▸ Your assignment:
Using the profile of Sam Willetts, answer these questions.
(a) At which Oxford college did Willetts study English?
(b) For which three prizes was New Light for the Old Dark shortlisted?
(c) Which critic remarked for the Observer that these are poems that "needed to be written"?

Sam Willetts
- Oxford
Biography
Sam Willetts was born in 1962 in Oxford, and raised there. His father was a scholar and translator of Russian at St Anthony’s College, and life was always closely connected to the university. Willetts himself studied English at Wadham College, and subsequently worked as a teacher, journalist, and travel writer.
In his youth, Willetts used drugs now and again, but at the age of 37 became a regular user of heroin, and a prolonged and difficult period of poverty and uncertain residence followed, before his more recent recovery. While a number of his poems do address his drug use, his oeuvre is markedly varied, and many also deal with his childhood and family life — including, notably, the experiences of his mother Halina, a Polish Jew who escaped the Holocaust.
Willetts came to poetry late in life, being named as one of the Poetry Book Society’s Next Generation Poets in 2014. His first collection, New Light for the Old Dark, was published by Jonathan Cape in 2010. It was shortlisted for the Forward Prize, the Costa Prize, and the T. S. Eliot Prize. His writing has appeared in Granta, Poetry Review, TLS, and the LRB, among others.
Critical perspective
Sam Willetts has emerged as one of the brightest of the new generation of poets named in 2014 by the Poetry Book Society’s once-in-a-decade list. The recognition is richly deserved for a body of work which has been described as uncommonly mature even for someone published as relatively late in life as Willetts, who was born in 1962 and overcame a prolonged period of heroin addiction and associated personal difficulties before his debut collection appeared from Jonathan Cape in 2010.
The writing in New Light for the Old Dark deftly impresses itself on the reader with a visceral urgency that suggests, as Kate Kellaway has remarked for the Observer, that these are poems that ‘needed to be written’. The depth of Willetts’s storehouse of ideas and experiences is matched by his sheer poetic capability, showcased in a collection possessed of ‘tremendous, unshowy intent’.

▸ Dataset entries:

Output of a DFT surrogate for materials that may not exist.

crystal  symmetry  method  largest spin moment within a sphere [μB]
CaMn₃C₃  P2₁/m  ML-r2SCAN  2.07
AlMo(PO₄)₃  R-3  ML-r2SCAN  0.67
Y₂Co₂CrPtZn₂  P-4m2  ML-r2SCAN  3.15
SrCeI₄  C2/c  ML-r2SCAN+U  1.26
HgMn₃O₇  P-1  ML-r2SCAN+U  2.65
MgMn₃Rh₄  Pmmm  ML-r2SCAN  3.83
RuPd₃Pt₂  Cmmm  ML-r2SCAN  1.43
Mn₇Cr₂AgIr₁₀  C2/m  ML-r2SCAN  3.57
Tl₄SiIrRuF₁₃  P2₁/c  ML-r2SCAN  0.87
SrUCl₄  P-6  ML-r2SCAN+U  2.81
MnAu₇As₂  I4/mmm  ML-r2SCAN  4.30
V₆TaO₁₂  P-1  ML-r2SCAN  1.48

ML estimates for possibly hypothetical materials (not calculations):

| formula | space group | theory | remark | result |
|---|---|---|---|---|
| NbSe₂–ML HfSe₂ interface | - | ML-r²SCAN+rVV10 with HSE06 band edges | this method failed a lab check | E_c − E_F at the interface 0.9 eV |
| tetragonal Cs₂TlCr₃O₃ | I4̄ | ML-r²SCAN+U | - | estimated band-gap energy 0.1 eV |
| Mo(111)–ML PtS₂ interface | - | ML-r²SCAN+rVV10 | - | work of separation without relaxation 4.4 J m⁻² |
| tetragonal TiTa₂O₆ | P4₂/mnm | ML-r²SCAN+U | without LO-TO splitting | highest optical phonon frequency at Γ 812 cm^-1 |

Learned estimates of DFT results for materials that may not exist (not calculations).

compound; symmetry; method; remark; result
Ge₅H₈Y₂O₅; P1̄, #2; ML-HSE; -; predicted VBM–CBM gap 2.95 eV
interface between TaPt₂ and InGaP₂(110); -; ML-r²SCAN with HSE06 band edges; this method failed a lab check; Schottky barrier Φn 0.81 eV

Q: What does ML-r²SCAN give for the (31-2) facet of Sc8MgZr2 in C2/m?
A: The work function is 3.60 eV.

Task: estimate the ML-r²SCAN result for the (40-3) facet of SrMg3Sn2 in C2/m.
Answer: work function 3.66 eV

Task: estimate the ML-r²SCAN result for the (001) facet of Hf4NiRu3 in Pmmm.
Answer: work function 4.22 eV

Q: What does ML-r²SCAN give for the (01-15) facet of In3S2 in R-3m?
A: The work function is 4.15 eV.

Task: estimate the ML-r²SCAN result for the (111) surface of TlBaN in P4/nmm.
Answer: work function 2.79 eV

Q: What does ML-DFT-LDA give for the (010) facet of Rh3Co in P-1?
A: The work function is 5.18 eV.

Task: estimate the ML-r²SCAN result for the (103) surface of Ta2Sn3Te4 in C2/m.
Answer: work function 4.37 eV

Q: What does ML-r²SCAN+rVV10 give for the (10-12) facet of Ba5Bi3 in P6_3/mcm?
A: The work function is 2.74 eV.

Task: estimate the ML-r²SCAN result for the (10-11) facet of InSi2Ge4Te8 in R-3.
Answer: work function 4.83 eV

Task: estimate the ML-r²SCAN+D4 result for the (010) surface of MgPd5Se in Cmmm.
Answer: work function 5.06 eV

Q: What does ML-r²SCAN+rVV10 give for the (103) facet of NaSc2O3 in Immm?
A: The work function is 2.58 eV.

Q: What does ML-r²SCAN give for the (110) surface of LaIr2Ga2 in P4/nmm?
A: The work function is 3.83 eV.

Task: estimate the ML-r²SCAN+rVV10 result for the (102) facet of Sr3Ga8SiGeAu in P4/nmm.
Answer: work function 3.73 eV

Task: estimate the ML-r²SCAN result for the (10-17) surface of PrPaC2 in R-3m.
Answer: work function 2.30 eV

Q: What does ML-GGA-PBEsol give for the (041) surface of HfVB3 in Cmcm?
A: The work function is 4.32 eV.

Task: estimate the ML-r²SCAN result for the (122) facet of Zr3Si in Pnma.
Answer: work function 3.62 eV

Q: What does ML-GGA-PBEsol give for the (211) facet of Ag2HfIn in Fm-3m?
A: The work function is 4.22 eV.

Task: estimate the ML-r²SCAN result for the (011) facet of La6NiPdRh16 in Pnma.
Answer: work function 3.25 eV

Q: What does ML-r²SCAN+rVV10 give for the (01-15) surface of MgZn in R-3m?
A: The work function is 3.90 eV.

Task: estimate the ML-r²SCAN result for the (0001) surface of Nb2SnC in P63/mmc.
Answer: work function 4.83 eV

Task: estimate the ML-r²SCAN result for the (0001) facet of Mg3Al4 in R-3m.
Answer: work function 3.78 eV

Task: estimate the ML-r²SCAN result for the (110) facet of Sr3S in Pnma.
Answer: work function 2.57 eV

Task: estimate the ML-r²SCAN result for the (10-10) surface of Y4InN3 in P63/mmc.
Answer: work function 2.69 eV

Task: estimate the ML-r²SCAN result for the (101) facet of Sr2Zn5Sc3 in Ibam.
Answer: work function 3.10 eV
Properties predicted by machine learning for materials that may not exist (not calculations)

* monoclinic CaInGaSe2S2 [C2, No. 5]: ML-r2SCAN meta-GGA E_f -1.2 eV per atom
* Sr2YBiSe5 [Cm]: ML-r2SCAN meta-GGA E_f -1.8 eV per atom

Within ML-r2SCAN+U, MnAlMoO6 (P4_2nm, No. 102) (at T = 300 K) is found to have a phonon thermal conductivity of the isotopically pure crystal of 20 W/m·K. Tm6ReO12 (R-3, No. 148) (temperature: 300) was studied in ML-r2SCAN, where its Tr(κL)/3 of the isotopically pure material at 300 K (BTE, r2SCAN functional) equals 3 W/m·K. Within ML-r2SCAN, IrAsP (P2_1, No. 4) (temperature: 300) is found to have a Tr(κL)/3 of the isotopically pure material at 300 K (BTE, r2SCAN functional) of 37 W/m·K. NaAlSeS (Cc, No. 9) was studied in ML-r2SCAN, where its Tr(κL)/3 of the isotopically pure material at 300 K (BTE, r2SCAN functional) equals 1.6 W/m·K.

Compound  Theory  Remark  Static dielectric constant
a-Mg-As-S (40 at.% As and 1 at.% S, balance Mg)  ML-r2SCAN  a learned potential made the glass  14.0
amorphous As24Sb45Ca31  ML-r2SCAN  a learned potential made the glass  24.7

Properties predicted by machine learning for materials that may not exist (not first-principles results):

According to ML-HSE06 hybrid DFT, Au2SnV3Te6 (gold tin vanadium telluride) (space group P-62m) has an estimated band gap of 0.00 eV.

According to ML-r2SCAN meta-GGA, a (110)-oriented surface of TiAuCo4Ga2 intermetallic (space group I4_1/amd) has a work function of 4.71 eV.

At the ML-r2SCAN meta-GGA level, the (100) surface of Ca2Nb2O7 (space group Cmc21) (from the bulk band edges) shows an ionization energy of 6.18 eV.

According to ML-HSE06 hybrid DFT, Sb replacing Sn in kesterite Cu2MgSnSe4 (remark: further charges may be stable) has a transition level above valence band (0/-1) of 1.06 eV.

According to an ML model of the study of adsorption in HSE06+D4 (starting from r2SCAN's structures), a (110)-oriented surface of NiMnFeS4 (nickel manganese iron sulfide) (space group Imma) has an adsorption energy of S by HSE06+D4 of 0.21 eV.

At the ML-r2SCAN meta-GGA level, Y4Zr4Pb2O17 (yttrium zirconium lead oxide) (space group C2/c) shows a mean lattice thermal conductivity with one isotope of each element at 300 K by the Boltzmann equation in r2SCAN of 1.70 W/(m K).

According to ML-r2SCAN+U, PbMg3V16O36 (lead magnesium vanadium oxide) (space group I4) has a hole mass of 19.3 m_e.

According to ML-r2SCAN+rVV10, Rh(111)/1L WSi2N4 has a unrelaxed work of separation of 0.54 J/m².

According to ML-r2SCAN meta-GGA, the SnTa/amorphous SiO2 interface (remark: a learned potential made the glass; this method failed a lab check) has an effective work function of 4.47 eV.

At the ML-r2SCAN meta-GGA level, the NbY/amorphous Al2O3 interface, with 4.5 O/nm² at the interface (remark: a learned potential made the glass; this method failed a lab check) shows an effective work function of 3.27 eV.

At the ML-r2SCAN meta-GGA level, La3P2O2N5 (space group I4/mmm) shows a shear modulus of 95 GPa.

According to ML-r2SCAN meta-GGA, NbGe2Au (space group I4/mmm) has an energy of formation of -0.09 eV/atom.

ML-r²SCAN gives LaFeAl₅ in P4/mmm a plasma frequency of 2.70 eV. ML-r²SCAN predicts that Cs5SnP3 in Pnma (at 300 K) has an isotopically pure lattice thermal conductivity of 0.312 W/(m K).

Output of a DFT surrogate for real and hypothetical materials

According to ML-r2SCAN, GaZn2Ir [P63/mmc] has a shear modulus of 44.6 GPa.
Estimates, from a fitted model

# ML-estimated thermal conductivity κ [W/(m K)]; ML-estimated Young modulus [GPa]; ML-estimated Debye temperature [kelvin]
cadmium zinc telluride (Cd₀.₇₉Zn₀.₂₁Te): 2.48 42 170
K2V4Pd3O14: 3.06 53 297
Cs₂Al₂P₂O₇: 1.81 58 329
RbBiSeO: 0.72 43 167
rhombohedral potassium aluminum telluride (KAlTe₂) (R-3m): 1.21 30 169
Ni4GaAl3: 67 170 438
cubic molybdenum manganese oxide (MoMn₂O₄) (Fd-3m): 4.25 110 420
zirconium nitride (Zr₃N₂): 20.7 270 466
scandium aluminum nitride (Sc₀.₁₃Al₀.₈₇N): 8.5 270 846
Sm₂Yb₂Lu₂Te₆O₂₁: 1.87 110 321
SrH6SO7: 1.06 37 347
Na3Cr4Ga3Se12: 1.28 48 216
SrSi4O9: 2.53 170 633
GdSi₂HO₆: 2.78 120 487
R-3m MnFeO2: 5.0 140 459
MgSiCO5: 3.74 130 640
Mg₂Ge₀.₁₄Si₀.₈₆: 4.39 110 560
calcium tin chloride (CaSn₂Cl₆): 0.67 27 189
AuI3: 0.71 18 104
orthorhombic Ga-Cu compound Ga₃Cu₅ (Pbam): 76 130 346
beryllium aluminum chromium oxide (BeAl₁.₉₈Cr₀.₀₂O₄): 28.6 400 1045
Pr3Al5O12: 7.7 250 619
PFeO₂: 6.4 130 492
Sb₂Te₃S₃F₁₂: 0.83 22 172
A fitted model's guesses for known or invented materials.

[ML-r2SCAN+U] Ca4Mn9GeO20 (Cmc21): hole mass = 10 m_e
[ML-r2SCAN+rVV10] Be1 Ge1 Na2 O4 (Pc): static permittivity = 6.1
[ML-r2SCAN+rVV10 with HSE06 band edges] film of Ir (111) (Fm-3m) on RbLuO2 (0001) (R-3m) (remark: this method failed a lab check): electron barrier = 4.3 eV
[ML-HSE06+SOC] In0.375Ga0.625As0.875Sb0.125/AlAs interface grown on InP(001) (remark: this method failed a lab check): hole barrier from the first layer into the second = 0.6 eV
[ML-r2SCAN+rVV10] K3Sc2Sn3Hg3Pt6 (F-43m), (110) surface: surface energy = 0.8 J/m2
[ML-DFT-r2SCAN] Al3 Ga3 Rh9 Sr3 V5 (R3m): plasma frequency = 1.6 eV
[ML-DFT-r2SCAN] V2RuIr (Immm): phonon-limited resistivity at 300 K = 27 μΩ cm
[an ML model of a dielectric-dependent hybrid+SOC] Ba0.5Sr0.5HfO3/CaHfO3 interface grown on LaInO3(001) (remark: this method failed a lab check): electron barrier from the first layer into the second = 0.6 eV
[ML-HSE06+SOC] Al0.75Ga0.25N/In0.25Al0.6875Ga0.0625N on AlN(0001) (remark: this method failed a lab check): hole barrier from the first layer into the second = -0.6 eV
[ML-r2SCAN+U] Co1 O6 Pb1 Sc2 (R3): mean electron mass = 0.6 m_e
[ML-DFT-r2SCAN] Co3 Ge2 Ti2 (R3m): phonon-limited resistivity at 300 K = 156 μΩ cm
[ML-r2SCAN+rVV10 with HSE06 band edges] film of Sr2Ru3O10 (10-1) (C2/m) on GaAs (100) (F-43m), lattice match 2 (remark: this method failed a lab check): electron barrier = 1.2 eV
[ML-DFT-r2SCAN] C5H8O5N2 (P-1), (111) surface: surface energy = 0.2 J/m2
[ML-DFT-r2SCAN] F14 H2 Mn8 S21 Te3 Y16 (Pnma): predicted band gap = 1.5 eV
[ML-DFT-r2SCAN] YRh/6H-SiC (000-1): interface energy = 1.3 J/m²
[ML-r2SCAN+rVV10] Ia-3 La2O3(110) on F-43m TiPtGe(100) (remark: this method failed a lab check): work of separation = 1.7 J/m²
[ML-r2SCAN+rVV10] Ca4 In1 N3 (0001) (P63/mmc): work function = 3.5 eV
[ML-r2SCAN+rVV10] SnSe2 (0001) (P-3m1)/InBi (001) (P4/nmm) interface (remark: this method failed a lab check): work of separation = 0.3 J/m²
[ML-r2SCAN+rVV10] Al1 Ba2 S2 Sb1 (100) (Pnma): surface energy = 0.6 J/m2
[ML-r2SCAN with HSE06's shift] amorphous silicon-tellurium (59 at.% Si and 41 at.% Te) (remark: a learned potential made the glass; this method failed a lab check): predicted Tauc gap = 1.1 eV
[ML-r2SCAN+rVV10] Ba9BeCdPo6Se5 (R3m): bulk modulus = 31 GPa
[ML-r2SCAN+U] Mg2 N7 Sb2 (P-1): hole mass = 2.5 m_e
[ML-DFT-r2SCAN] cubic double perovskite Ba2ErTaO6: electronic permittivity by r2SCAN = 4.3
[ML-BEEF-vdW, on RPBE's structures] Ca1 Cu4 Ge4 Y1 (103) (P4/mmm): adsorption energy of S by BEEF-vdW = -1.4 eV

The room-temperature ML-estimated electrical resistivity of B2NNi2Tm (I4/mmm, No. 139) comes to 61 μΩ·cm.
A fitted model's guesses for known or invented materials (not first-principles results).

* Li₂P₃ (No. 12), Sᵢ defect, at the chemical potential limit most favorable to the defect: ML-r²SCAN+rVV10 with HSE06 band edges (remark: further charges may be stable) formation energy with Fermi level in mid gap 1.73 eV
* GeC (No. 160), Geᵢ defect, at the chemical potential limit most favorable to the defect: ML-r²SCAN with HSE06 band edges (remark: further charges may be stable) formation energy with Fermi level in mid gap 7.69 eV
* CaAlTaO₅ (No. 15), N_O defect, at the chemical potential limit most favorable to the defect: ML-r²SCAN with HSE06 band edges (remark: further charges may be stable) formation energy with Fermi level in mid gap 1.84 eV
* Zn₅Se₄S (No. 160), N_S defect, at the chemical potential limit most favorable to the defect: ML-r²SCAN with HSE06 band edges (remark: further charges may be stable) formation energy with Fermi level in mid gap 1.56 eV
* InSbO₄ (No. 14), Cl_O defect, at the chemical potential limit most favorable to the defect: ML-r²SCAN with HSE06 band edges (remark: further charges may be stable) formation energy with Fermi level in mid gap 1.04 eV
* ZnIn₂SnP₄ (No. 121), S_P defect: an ML model of the study of a defect (r²SCAN, against HSE06's band edges) (remark: further charges may be stable) defect's formation energy in mid-gap, under the growth that favours it 0.48 eV
* Ge₃SiO₈ (No. 154), Ir_Si defect, at the chemical potential limit most favorable to the defect: ML-r²SCAN with HSE06 band edges (remark: further charges may be stable) formation energy with Fermi level in mid gap 2.51 eV
* Sr₄RhNbO₈ (No. 65), Nb_Rh defect, at the chemical potential limit most favorable to the defect: ML-r²SCAN with HSE06 band edges (remark: further charges may be stable) formation energy with Fermi level in mid gap 1.24 eV
* BaY₂Si₂O₇Cl₂ (No. 62), P_Si defect, at the chemical potential limit most favorable to the defect: ML-r²SCAN with HSE06 band edges (remark: further charges may be stable) formation energy with Fermi level in mid gap -0.19 eV
* Ca₃Cu₂Zn₂As₄ (No. 164), La_Ca defect, at the chemical potential limit most favorable to the defect: ML-r²SCAN with HSE06 band edges (remark: further charges may be stable) formation energy with Fermi level in mid gap 0.89 eV
* GeS₂ (No. 14), Ni_Ge defect: an ML model of the study of a defect (r²SCAN+rVV10, against HSE06's band edges) (remark: further charges may be stable) defect's formation energy in mid-gap, under the growth that favours it 1.86 eV
* RbCdSb (No. 129), Te_Sb defect, at the chemical potential limit most favorable to the defect: ML-r²SCAN+rVV10 with HSE06 band edges (remark: further charges may be stable) formation energy with Fermi level in mid gap 0.36 eV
Predictions of a model fitted to DFT for possibly hypothetical materials (not simulated directly).

Crystal	Space group	System	Method	Remark	Result
Zr₀.₉Dy₀.₁O₁.₉₅ on top of 4H-SiC	-	-	ML-r²SCAN with hybrid band edges	a learned potential made the glass; this method failed a lab check; 4f levels left out	electron injection barrier 0.28 eV
VCoSi₈Os₃Pd	No. 139	-	ML-DFT (PBEsol)	-	electrical resistivity at 300 K 22.3 micro-ohm cm
LaCrRuO₆	No. 87	-	ML-HSE06 hybrid DFT	-	predicted band gap Eg 1.75 eV
Cs₂NiAl₄Si₂	No. 164	-	ML-r2SCAN meta-GGA	-	bulk modulus 30.5 GPa
Rb₁₀Gd₄Sc₃Al₃O₂₀	No. 13	(111̄)-oriented surface	ML-r²SCAN+rVV10	-	valence band maximum below the vacuum level 3.41 eV
La₂AuZn₂	No. 12	-	ML-r2SCAN meta-GGA	-	shear modulus of elasticity 14.4 GPa
SrBe8Cd7Si16As32	I-4	(100) surface	ML-r2SCAN meta-GGA	-	surface energy 0.75 J m⁻²
Hf–Ta–Ca–O–N glass (22.9 at.% Hf, 10 at.% Ta, 1.7 at.% Ca, 51 at.% O and 14.4 at.% N)	-	-	ML-r²SCAN+rVV10	a learned potential made the glass	mass density (ρ) 9.18 g cm⁻³
Co₅N	No. 87	-	ML-r2SCAN meta-GGA	-	shear modulus of elasticity 85 GPa
SrO₂(001)/HfW₂(100) interface	-	-	ML-r²SCAN+rVV10	this method failed a lab check	work of separation (WoS) 6.47 J m⁻²
RaZrS₃	No. 194	(0001)-oriented surface	ML-r²SCAN+rVV10	-	surface energy 0.51 J m⁻²
TaSeS glass (atomic ratio Ta:Se:S = 20:69:11)	-	-	ML-r²SCAN+rVV10	a learned potential made the glass	mass density (ρ) 5.43 g cm⁻³
CsKNpRuO₇	No. 11	-	ML-r2SCAN meta-GGA	without LO-TO splitting	maximum zone-center phonon frequency (no LO-TO splitting) 843 cm^-1
fcc indium	-	dilute Mo impurity	ML-r2SCAN meta-GGA	-	solution energy relative to the elemental solute 2.06 eV
thallium chlorate	No. 160	(112̄0)-oriented surface	ML-r2SCAN meta-GGA	-	surface energy 0.17 J m⁻²
Sc16Se3S21	R-3m	(0001) surface	ML-r²SCAN+rVV10	-	valence band maximum below the vacuum level 6.90 eV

▸ Expected answer:
(a) Willetts studied English at Wadham College.
(b) It was shortlisted for the Forward Prize, the Costa Prize, and the T. S. Eliot Prize.
(c) Kate Kellaway made that remark.